More to the point, those who want to leave work to have children, and to return to work afterwards in the same capacity, are already protected in their desire to do so by rather powerful laws: what more can "the government" be expected to do? To plead for special help from the state to solve this kind of problem is silly-as if women cannot be allowed to decide for themselves what kinds of trade-offs they want to make, as if women have to be measured against men by a salary yardstick, with earnings levels as the only indicator of whether "equality" has been achieved.
Equally irritating is the opposite "feminist" view: not that women and men ought to achieve precisely the same things, but that women ought to do things "differently" when they enter positions of power, becoming female professionals rather than professionals. A survey of women in journalism published in June 1997 was a typical product of this kind of thinking. Its author set out to examine whether an increasing number of female editors and reporters had changed the nature of the news. She concluded that they had, and implicitly endorsed the notion that because women writers were more inclined to cover issues like health and education than politics, and because women have "wider interests" than men, this means that the great task of women journalists was to "humanise" the press. In conclusion, the report called upon women to "throw away the office contact books and compile new ones." But what about women reporters who want to write about traditional political issues? What about female leader writers who rely on the old office contact books? They, the report concluded, were merely "carrying on men's work, and playing an almost imitative role."

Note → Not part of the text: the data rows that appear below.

Calculated properties

[r2SCAN+rVV10] fluorinated bixbyite In2O3(111) with 3.4 F/nm², ligand transfer F* + Sn(acac)2 → acac* + SnF(acac), which hands acac to a top In atom (originally bonded to 3 O and 3 F), 1.78 nm² cell (remark: not checked against measurements; the product has a lower form): energy change of reaction, separated reactants to products after desorption = -0.06 eV, ΔE_des of the gaseous product = 2.00 eV
[r2SCAN+rVV10//rev-vdW-DF2] dissociation of adsorbed Hacac into adsorbed acac and H on Rh(111), Hacac: acetylacetone (enol), acac: acetylacetonate (remark: not checked against measurements; the slab's lower magnetic state isn't used): reaction energy with each species adsorbed separately = -0.18 eV
[optB88-vdW//r2SCAN+rVV10] pristine C54-TiSi2(001), reaction MoO2Cl2 → MoO2Cl* + Cl* at a full inhibitor layer of ethanol (bound by EtOH → C2H5O* + H*; 5.1 per nm²), less one molecule per cell,, 1.57 nm² cell (remark: not checked against measurements; other bonds change too; the inhibitors move aside, over an unknown barrier; the slab has a lower form): final-state energy with products adsorbed, relative to reactants at infinite separation = -2.26 eV
[rev-vdW-DF2] CHCHCHCHC* → CHCHCH* + CHC* on Al/Ni-terminated NiAl(110) (remark: not checked against measurements): reaction energy with each species adsorbed separately = 0.59 eV
[rev-vdW-DF2] the reaction SiH2OC(CH3)(CHC(CH3)(O))* → SiHOC(CH3)(CHC(CH3)(O))* + H* on Ru(0001) (remark: not checked against measurements): reaction energy with each species adsorbed separately = -0.09 eV
[rev-vdW-DF2 on r2SCAN+rVV10 geometries] amorphous Si2N2O network, reaction Si-O + HBr → Si-Br + H-O of one molecule with one Si-O bond, at one 1.6 Å bond picked as typical, with the attacked Si bonded to 3 O and 1 N, and the leaving O to 2 Si at an angle of 145° to the bond (remark: the same calculation in r2SCAN+rVV10 missed its lab check on reaction energies; a learned potential made the glass; other bonds change too; the attacked bond doesn't fully break): energy of reaction from the separated gas molecule and glass, negative when energetically favored = 2.23 eV
[rev-vdW-DF2 on r2SCAN+rVV10 geometries] methyl-terminated OSG (SiCOH) with Me/Si ≈ 0.67 (Si27C18O45H54 cell), reaction Si-CH3 + HCl → Si-Cl + CH4 of one molecule with one Si-CH3 bond, at one 1.85 Å bond picked as typical, with the attacked Si bonded to 3 O and 1 C, and the leaving C to 3 H and 1 Si at angles of 108°, 112° and 113° to the bond (remark: the same calculation in r2SCAN+rVV10 missed its lab check on reaction energies; the glass is a bond-switching model): E_products − E_reactants (free molecule and empty glass as reactants, byproduct removed to the gas phase) = -1.00 eV
[optB88-vdW//rev-vdW-DF2] surface reaction MoO(NH)Cl(ads) → MoOCl(ads) + NH(ads) on Mo/N-terminated β-Mo2N(001) (remark: this method puts whole depositions too far uphill): reaction energy with each species adsorbed separately = -0.43 eV
[HSE06-D3(BJ)//r2SCAN+rVV10] a-Si3N4 slab terminated by NH2 (4.3 nm⁻²) and NH (4.3 nm⁻²), reaction [C6H5S]* + Mo(CO)6 → [C6H5S]Mo(CO)5* + CO at a full inhibitor layer of benzenethiol (bound by PhSH + NH2* → C6H5S* + NH3; 3.4 per nm²), 1.16 nm² cell (remark: not checked against measurements; its edge-sharing tetrahedra may be unusually reactive; one patch of a glass that a learned potential made; the slab has a lower form): final-state energy with products adsorbed, relative to reactants at infinite separation = 1.55 eV
[rev-vdW-DF2] the reaction CH3CH(CH3)CH3* → CH3CH(CH2)CH3* + H* on Al/Rh-terminated RhAl(110) (remark: not checked against measurements): reaction energy with each species adsorbed separately = 0.39 eV
[rev-vdW-DF2] loss of the N(CH3)2 ligand from Nb(N(CH3)2)* to give Nb* + N(CH3)2* on the Si termination of NbSi2(10-12) (remark: this method puts whole depositions too far uphill; the surface itself rearranges): reaction energy with each species adsorbed separately = 0.18 eV
[rev-vdW-DF2] Al(C2H5)* + H* → Al* + C2H6* on Al/Co-terminated CoAl(110) (remark: this method puts whole depositions too far uphill): reaction energy with each species adsorbed separately = 0.86 eV
[RPBE//rev-vdW-DF2] reaction Mo(acac)* → Mo(CH3C(O)CC(CH3)O)* + H* on Mo(110), acac: acetylacetonate (remark: this method puts whole depositions too far uphill): reaction energy with each species adsorbed separately = -0.41 eV
[RPBE//rev-vdW-DF2] surface reaction CH2CNCH2_ads → CH2CN_ads + CH2_ads over Cu(111) (remark: not checked against measurements): reaction energy with each species adsorbed separately = 0.66 eV
[RPBE//rev-vdW-DF2] reaction MoO2Cl2* + SiCl3* → MoO2Cl* + SiCl4* on Mo/Si-terminated tetragonal MoSi2(110) (remark: this method puts whole depositions too far uphill): reaction energy with each species adsorbed separately = 0.43 eV
[rev-vdW-DF2] the reaction CH2N* → HCN* + H* on Si-terminated Mo3Si(110) (remark: not checked against measurements): reaction energy with each species adsorbed separately = 0.60 eV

Perhaps because it touches on my own work, I found this more than irritating. It was, in fact, very damaging to the few women who work in political journalism, perpetuating the myth that women belong on the features' pages and cannot deal with "men's issues," or that when they do, they become imitation men. During three years writing on foreign affairs for an opinion magazine, and two years writing about British politics for a daily, I failed to see how my political instincts were any different from those of my male colleagues. Nor do I see what made my role "imitative," rather than simply "professional."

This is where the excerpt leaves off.